Memento mori
Memento mori (Latin): Remember, you will die.
You and everyone you know will die. It’s not the cheeriest way to start a column, but it’s the truth nonetheless. Around 151,600 people die every day, but that doesn’t make death any less painful or the idea of it any less surreal. A grim reminder that our days are numbered, and our lives are ending a minute at a time is not something all of us want to confront, but the fact that over 108 billion people have died in history to the 7.7 billion people currently alive today is a stark reminder of our own demise. We will die, inevitably; but when we leave our physical forms, that shouldn’t mean it’s the end of our time on Earth.
I’ve had my first brush with death earlier this year when my dog of six years abruptly died this October. I’ve never experienced death before in my life, and I couldn’t bare watching him take his last little gasps for life. It led me into a downward existential spiral of thinking about death (as if I needed more of that already)—and how much time I’ve really spent on Earth.
I’ve realized that when you’re on the clock, you know how much time is left to do the things you’re supposed to do, and the people leaning on you to accomplish it. When we take a step back from our biased views of our lives and see the bigger picture of what we’re trying to attain before we die, it seems less of a hassle to lose that extra hour of sleep or exert that extra effort to get something done.
Not everyone has it easy though, as death is only a subconscious thought at the back of the minds of most people, sort of a familiar inevitability that only sometimes makes them have the creeps. Yet for us millennials on the cusp of adulthood and living out the rest of our lives, phrases like “I’m ready to end it all,” and “us2 q n mamatay,” are everyday phrases that escape our lips without a second thought. This nihilistic approach to life has been ingrained in most personalities for so long that we forget it shouldn’t be passed off as a trait in the first place.
It won’t matter much what you give, but what you have given up.

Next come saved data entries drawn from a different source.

| 0.88 | 0.708 | -0.129 | 0.696 | 1.309 |
| 1.77 | 0.635 | -0.113 | 0.704 | 1.384 |
| 2.67 | 0.590 | -0.095 | 0.707 | 1.137 |
| 3.57 | 0.592 | -0.080 | 0.697 | 1.002 |
| 4.49 | 0.558 | -0.034 | 0.673 | 1.023 |
| 5.40 | 0.528 | -0.005 | 0.661 | 1.190 |
| 6.30 | 0.499 | 0.018 | 0.648 | 1.902 |
| 7.37 | 0.463 | 0.036 | 0.642 | 1.902 |

Hop 33 takes the ion from the site of atom 52 in cell [0 0 0] to that of atom 50. At the highest image its neighbours are Si at 2.19, Si at 2.22, Mn at 2.77, Mn at 2.95, O at 3.00, S at 3.36 Å.

| Path (Å) | x | y | z | Energy (eV) |
| --- | --- | --- | --- | --- |
| 0.00 | 0.789 | 0.376 | 0.164 | 1.687 |
| 0.89 | 0.759 | 0.382 | 0.153 | 1.754 |
| 1.77 | 0.703 | 0.398 | 0.148 | 1.870 |
| 2.64 | 0.618 | 0.420 | 0.158 | 1.955 |
| 3.51 | 0.555 | 0.440 | 0.171 | 1.765 |
| 4.38 | 0.519 | 0.468 | 0.164 | 1.711 |
| 5.24 | 0.514 | 0.470 | 0.157 | 2.186 |
| 5.96 | 0.483 | 0.501 | 0.145 | 2.151 |
| 6.68 | 0.460 | 0.520 | 0.145 | 2.118 |

Hop 34 takes the ion from the site of atom 25 in cell [1 −1 0] to that of atom 23. At the highest image its neighbours are Si at 2.15, Si at 2.20, Mn at 2.56, O at 3.01, S at 3.38, S at 3.38 Å. The tries that converged had saddles at 2.053, 2.051 and 2.052 eV.

| Path (Å) | x | y | z | Energy (eV) |
| --- | --- | --- | --- | --- |
| 0.00 | 1.268 | -0.149 | 0.169 | 1.279 |
| 1.22 | 1.206 | -0.133 | 0.182 | 1.325 |
| 2.45 | 1.103 | -0.100 | 0.195 | 1.359 |
| 3.67 | 1.096 | -0.098 | 0.201 | 1.155 |
| 4.89 | 1.098 | -0.099 | 0.196 | 1.076 |
| 6.13 | 1.071 | -0.066 | 0.170 | 1.026 |
| 7.37 | 1.032 | -0.024 | 0.152 | 1.165 |
| 8.62 | 0.995 | 0.008 | 0.137 | 1.948 |
| 9.89 | 0.978 | 0.028 | 0.138 | 2.051 |

Hop 35 takes the ion from the site of atom 39 in cell [0 0 −1] to that of atom 38. At the highest image its neighbours are S at 2.11, Si at 2.19, Mn at 2.65, O at 3.11, S at 3.36, S at 3.56 Å. The tries that converged had saddles at 1.647, 1.645 and 1.710 eV.

| Path (Å) | x | y | z | Energy (eV) |
| --- | --- | --- | --- | --- |
| 0.00 | 0.418 | 0.323 | -0.076 | 1.645 |
| 0.92 | 0.419 | 0.319 | -0.055 | 1.314 |
| 1.84 | 0.424 | 0.315 | -0.040 | 0.379 |
| 2.78 | 0.427 | 0.311 | -0.033 | 0.247 |
| 3.72 | 0.438 | 0.303 | -0.027 | 0.474 |
| 4.66 | 0.481 | 0.265 | -0.003 | 0.855 |
| 5.58 | 0.512 | 0.233 | 0.031 | 0.756 |
| 6.50 | 0.538 | 0.214 | 0.073 | 0.558 |
| 7.42 | 0.557 | 0.205 | 0.090 | 0.469 |

Hop 38 takes the ion from the site of atom 35 in cell [0 0 0] to that of atom 30. At the highest image its neighbours are S at 2.08, Si at 2.17, O at 3.10, S at 3.17, Si at 3.20, S at 3.43 Å.

| Path (Å) | x | y | z | Energy (eV) |
| --- | --- | --- | --- | --- |
| 0.00 | 0.699 | 0.417 | 0.637 | 0.228 |
| 0.71 | 0.714 | 0.415 | 0.625 | 0.277 |
| 1.43 | 0.739 | 0.416 | 0.605 | 0.556 |
| 2.14 | 0.768 | 0.415 | 0.569 | 1.802 |
| 2.86 | 0.773 | 0.408 | 0.527 | 2.477 |
| 3.33 | 0.775 | 0.409 | 0.514 | 2.156 |
| 3.80 | 0.780 | 0.409 | 0.505 | 1.803 |
| 4.28 | 0.786 | 0.410 | 0.501 | 1.682 |
| 4.76 | 0.797 | 0.403 | 0.495 | 1.679 |

Hop 39 takes the ion from the site of atom 21 in cell [0 0 0] to that of atom 20. At the highest image its neighbours are S at 2.12, Si at 2.19, Mn at 2.68, O at 3.09, S at 3.38, S at 3.59 Å. The tries that converged had saddles at 1.488, 1.605 and 1.603 eV.

| Path (Å) | x | y | z | Energy (eV) |
| --- | --- | --- | --- | --- |
| 0.00 | 0.415 | 0.820 | 0.429 | 1.488 |
| 1.05 | 0.410 | 0.816 | 0.440 | 1.256 |
| 2.08 | 0.418 | 0.815 | 0.458 | 0.903 |
| 3.12 | 0.428 | 0.812 | 0.466 | 0.188 |
| 4.18 | 0.448 | 0.794 | 0.480 | 0.494 |
| 5.22 | 0.496 | 0.749 | 0.509 | 0.688 |
| 6.26 | 0.518 | 0.725 | 0.538 | 0.625 |
| 7.31 | 0.544 | 0.711 | 0.581 | 0.682 |
| 8.37 | 0.548 | 0.714 | 0.581 | 0.479 |

Hop 41 takes the ion from the site of atom 44 in cell [0 0 1] to that of atom 39. At the highest image its neighbours are Si at 2.13, S at 2.16, Si at 2.66, O at 3.16, S at 3.30, S at 3.30 Å.

| Path (Å) | x | y | z | Energy (eV) |
| --- | --- | --- | --- | --- |
| 0.00 | 0.201 | 0.388 | 1.139 | 0.468 |
| 0.54 | 0.203 | 0.385 | 1.137 | 0.462 |
| 1.06 | 0.209 | 0.388 | 1.130 | 0.521 |
| 1.58 | 0.217 | 0.396 | 1.121 | 0.856 |
| 2.11 | 0.222 | 0.404 | 1.107 | 1.669 |
| 2.63 | 0.223 | 0.415 | 1.076 | 2.485 |
| 3.67 | 0.223 | 0.422 | 1.054 | 2.067 |
| 4.72 | 0.187 | 0.363 | 1.036 | 1.984 |
| 5.76 | 0.230 | 0.323 | 0.996 | 1.795 |

Hop 43 takes the ion from the site of atom 32 in cell [0 0 0] to that of atom 18. At the highest image its neighbours are Si at 2.05, Mn at 2.49, Mn at 2.63, S at 3.31, S at 3.46, S at 3.57 Å. The tries that converged had saddles at 1.457 and 1.455 eV.

| Path (Å) | x | y | z | Energy (eV) |
| --- | --- | --- | --- | --- |
| 0.00 | 0.418 | 0.061 | 0.683 | 0.129 |
| 1.22 | 0.383 | 0.061 | 0.727 | 0.461 |
| 2.44 | 0.325 | 0.057 | 0.765 | 1.198 |
| 3.69 | 0.254 | 0.029 | 0.827 | 1.060 |
| 4.95 | 0.238 | 0.028 | 0.832 | 1.006 |
| 6.20 | 0.206 | 0.032 | 0.849 | 1.455 |
| 6.81 | 0.195 | 0.034 | 0.856 | 1.368 |
| 7.42 | 0.189 | 0.037 | 0.859 | 1.290 |
| 8.03 | 0.186 | 0.040 | 0.860 | 1.276 |

Hop 44 takes the ion from the site of atom 27 in cell [0 0 0] to that of atom 23. At the highest image its neighbours are Si at 2.06, Mn at 2.51, Mn at 2.55, S at 3.33, S at 3.49, S at 3.51 Å. The tries that converged had saddles at 1.584 and 1.584 eV.

| Path (Å) | x | y | z | Energy (eV) |
| --- | --- | --- | --- | --- |
| 0.00 | 0.715 | 0.053 | 0.361 | 1.282 |
| 0.96 | 0.706 | 0.047 | 0.361 | 1.274 |
| 1.91 | 0.713 | 0.044 | 0.358 | 1.389 |
| 2.85 | 0.728 | 0.041 | 0.349 | 1.584 |
| 5.00 | 0.745 | 0.034 | 0.334 | 0.854 |
| 7.16 | 0.743 | 0.031 | 0.336 | 1.167 |
| 9.33 | 0.774 | 0.036 | 0.327 | 1.107 |
| 11.48 | 0.894 | 0.057 | 0.226 | 0.344 |
| 13.61 | 0.948 | 0.057 | 0.171 | 0.166 |

Hop 47 takes the ion from the site of atom 50 in cell [0 0 0] to that of atom 36. At the highest image its neighbours are Si at 2.05, Mn at 2.49, Mn at 2.60, S at 3.32, S at 3.56, S at 3.75 Å. The tries that converged had saddles at 1.829, 1.801 and 1.825 eV.

| Path (Å) | x | y | z | Energy (eV) |
| --- | --- | --- | --- | --- |
| 0.00 | 0.420 | 0.561 | 0.172 | 0.455 |
| 1.17 | 0.387 | 0.564 | 0.210 | 0.521 |
| 2.33 | 0.343 | 0.548 | 0.275 | 1.283 |
| 3.49 | 0.263 | 0.533 | 0.321 | 1.513 |
| 4.66 | 0.242 | 0.527 | 0.329 | 1.444 |
| 5.82 | 0.208 | 0.532 | 0.349 | 1.801 |
| 6.39 | 0.196 | 0.534 | 0.355 | 1.741 |
| 6.96 | 0.187 | 0.537 | 0.359 | 1.688 |
| 7.54 | 0.179 | 0.538 | 0.360 | 1.689 |

Hop 49 takes the ion from the site of atom 51 in cell [0 0 0] to that of atom 37. At the highest image its neighbours are S at 1.98, Mn at 3.14, O at 3.28, Si at 3.30, S at 3.57, S at 3.59 Å. The tries that converged had saddles at 3.667 and 3.669 eV.

| Path (Å) | x | y | z | Energy (eV) |
| --- | --- | --- | --- | --- |
| 0.00 | 0.359 | 0.780 | 0.872 | 0.154 |
| 1.09 | 0.333 | 0.760 | 0.867 | 0.331 |
| 2.18 | 0.307 | 0.725 | 0.860 | 1.095 |
| 3.26 | 0.284 | 0.655 | 0.877 | 2.340 |
| 4.33 | 0.284 | 0.631 | 0.881 | 2.577 |
| 5.39 | 0.282 | 0.607 | 0.879 | 3.667 |
| 6.10 | 0.299 | 0.557 | 0.886 | 3.035 |
| 6.79 | 0.313 | 0.505 | 0.890 | 1.596 |
| 7.47 | 0.321 | 0.485 | 0.881 | 1.536 |

A hop's forward barrier is its saddle less its start, and its backward one the saddle less its end. The last column is the furthest that any other atom ends from where it began, which is large when the hop rearranges its surroundings.

| Hop | Length (Å) | Start (eV) | Saddle (eV) | End (eV) | Forward (eV) | Back (eV) | Steps | Others move (Å) |
| --- | --- | --- | --- | --- | --- | --- | --- | --- |
| 1 | 2.06 | did not converge |  |  |  |  |  |  |
| 2 | 2.06 | 0.225 | 0.938 | 0.284 | 0.713 | 0.654 | 122 | 1.23 |
| 3 | 2.06 | did not converge |  |  |  |  |  |  |
| 4 | 2.07 | 0.379 | 0.917 | 0.477 | 0.538 | 0.440 | 164 | 1.32 |
| 5 | 2.07 | 0.282 | 0.548 | 0.390 | 0.265 | 0.158 | 240 | 0.41 |
| 6 | 2.08 | 0.378 | 0.425 | 0.233 | 0.047 | 0.192 | 244 | 0.45 |
| 7 | 2.08 | did not converge |  |  |  |  |  |  |
| 8 | 2.08 | did not converge |  |  |  |  |  |  |
| 9 | 3.26 | 1.795 | 1.795 | 0.224 | 0.000 | 1.571 | 325 | 1.57 |
| 10 | 3.27 | did not converge |  |  |  |  |  |  |
| 11 | 3.27 | did not converge |  |  |  |  |  |  |
| 12 | 3.27 | 1.515 | 1.515 | 0.358 | 0.000 | 1.157 | 371 | 1.47 |
| 13 | 3.28 | did not converge |  |  |  |  |  |  |
| 14 | 3.28 | 0.136 | 1.528 | 1.528 | 1.393 | 0.000 | 299 | 1.47 |
| 15 | 3.29 | 0.476 | 0.941 | 0.234 | 0.466 | 0.708 | 251 | 1.49 |
| 16 | 3.29 | 0.154 | 0.738 | 0.320 | 0.584 | 0.419 | 171 | 1.60 |
| 17 | 3.32 | 0.468 | 0.875 | 0.224 | 0.406 | 0.651 | 240 | 1.60 |
| 18 | 3.34 | did not converge |  |  |  |  |  |  |
| 19 | 3.35 | 1.680 | 2.249 | 1.154 | 0.569 | 1.094 | 258 | 1.70 |
| 20 | 3.37 | did not converge |  |  |  |  |  |  |
| 21 | 3.37 | 1.797 | 2.759 | 1.686 | 0.962 | 1.073 | 193 | 1.44 |
| 22 | 3.37 | 1.740 | 2.496 | 1.272 | 0.756 | 1.224 | 260 | 1.67 |
| 23 | 3.38 | 1.526 | 1.526 | 0.322 | 0.000 | 1.204 | 158 | 1.40 |
| 24 | 3.39 | 1.643 | 2.561 | 0.163 | 0.917 | 2.398 | 310 | 1.41 |
| 25 | 3.41 | 1.905 | 3.356 | 0.318 | 1.451 | 3.038 | 302 | 1.51 |
| 26 | 3.41 | 0.281 | 2.197 | 2.118 | 1.916 | 0.079 | 367 | 0.97 |
| 27 | 3.42 | did not converge |  |  |  |  |  |  |
| 28 | 3.42 | 1.155 | 1.913 | 1.887 | 0.758 | 0.026 | 190 | 1.55 |
| 29 | 3.42 | 0.479 | 3.557 | 2.051 | 3.078 | 1.506 | 335 | 2.04 |
| 30 | 3.42 | 0.455 | 3.179 | 1.797 | 2.724 | 1.381 | 253 | 1.38 |
| 31 | 3.42 | did not converge |  |  |  |  |  |  |
| 32 | 3.43 | 1.274 | 1.902 | 1.902 | 0.628 | 0.001 | 139 | 1.37 |
| 33 | 3.43 | 1.687 | 2.186 | 2.118 | 0.500 | 0.069 | 233 | 0.95 |
| 34 | 3.44 | 1.279 | 2.051 | 2.051 | 0.773 | 0.000 | 204 | 1.85 |
| 35 | 3.44 | 1.645 | 1.645 | 0.469 | 0.000 | 1.177 | 163 | 0.99 |
| 36 | 3.45 | did not converge |  |  |  |  |  |  |
| 37 | 3.45 | did not converge |  |  |  |  |  |  |
| 38 | 3.45 | 0.228 | 2.477 | 1.679 | 2.249 | 0.798 | 119 | 1.03 |
| 39 | 3.45 | 1.488 | 1.488 | 0.479 | 0.000 | 1.010 | 175 | 1.37 |
| 40 | 3.46 | did not converge |  |  |  |  |  |  |
| 41 | 3.47 | 0.468 | 2.485 | 1.795 | 2.017 | 0.690 | 140 | 0.84 |
| 42 | 3.47 | did not converge |  |  |  |  |  |  |
| 43 | 3.47 | 0.129 | 1.455 | 1.276 | 1.326 | 0.179 | 188 | 1.63 |
| 44 | 3.47 | 1.282 | 1.584 | 0.166 | 0.301 | 1.417 | 357 | 1.60 |
| 45 | 3.49 | did not converge |  |  |  |  |  |  |
| 46 | 3.49 | did not converge |  |  |  |  |  |  |
| 47 | 3.50 | 0.455 | 1.801 | 1.689 | 1.346 | 0.113 | 253 | 1.20 |
| 48 | 3.50 | did not converge |  |  |  |  |  |  |
| 49 | 3.51 | 0.154 | 3.667 | 1.536 | 3.513 | 2.131 | 121 | 0.84 |
| 50 | 3.54 | did not converge |  |  |  |  |  |  |

The energy along the ten lowest hops of an S vacancy in polymorph F3, with a point for each image of the band. Those whose ends merged are left out.

The ends also give a vacancy's energy on each kind of site. Where the lowest and highest differ, the vacancy can relax in more than one way.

There’s a difference between normalizing and glamorizing, and when it comes to death and despair, the line is as thin as it gets. Dark humor about death has become shorthand for expressing frustration to a minor inconvenience to a general discomfort about the state of the world—and we all know it’s not in a good one. Actively wanting to die is not the same as being indifferent to life, and most millennials (myself included), mistake the former when only they feel the latter, and as a result, don’t do anything about. The question we should be asking ourselves is not why we feel the need to ponder death, but what is it that makes our daily lives so unappealing.
Existential dread about the political climate, the economy, our future, and the nonsensical state of affairs of our future has forced us to feel out of the loop with the world today, and thus feel the need to practice escapism on our own terms. Like earlier forms of Dadaism, a 1920s movement born from making light of the mundane, our nihilism and insistence to die is simply a way for us to cope with how lost we feel in the world through the modern art form that is the Internet.
In a twisted way, thinking about death makes us more immune to not caring about our actions, because we’re all going to go anyway, right? But that’s when we get things wrong. The best way to stop being indifferent about life is to take part in it as much as we can. To take that extra step just for the hell of it, to go ahead and share that experience even if it makes your bones tired at the end. It’s about how much we give a part of ourselves to others while we’re still alive that will make it worth it when they only have memories with us to hold on to. At the end of your lives, or when we get those degrees after graduation, it won’t matter much what you give, but what you have given up for others. How much of yourself have you given up to those that trust you? How much of your appreciation have you shared to those that deserve it? Touching as many people’s lives and doing right by them is the only solace we can attain after we’ve passed on (or, alright, graduated). We will never really overcome death, but we can overcome how much space it takes up in our minds.
We will all die—but that’s no excuse for us to not try living. Enjoy and scrutinize life, but never forget what you’re living for—nobody gets out alive anyway. It’s not the cheeriest way to end the column, but it’s the truth nonetheless.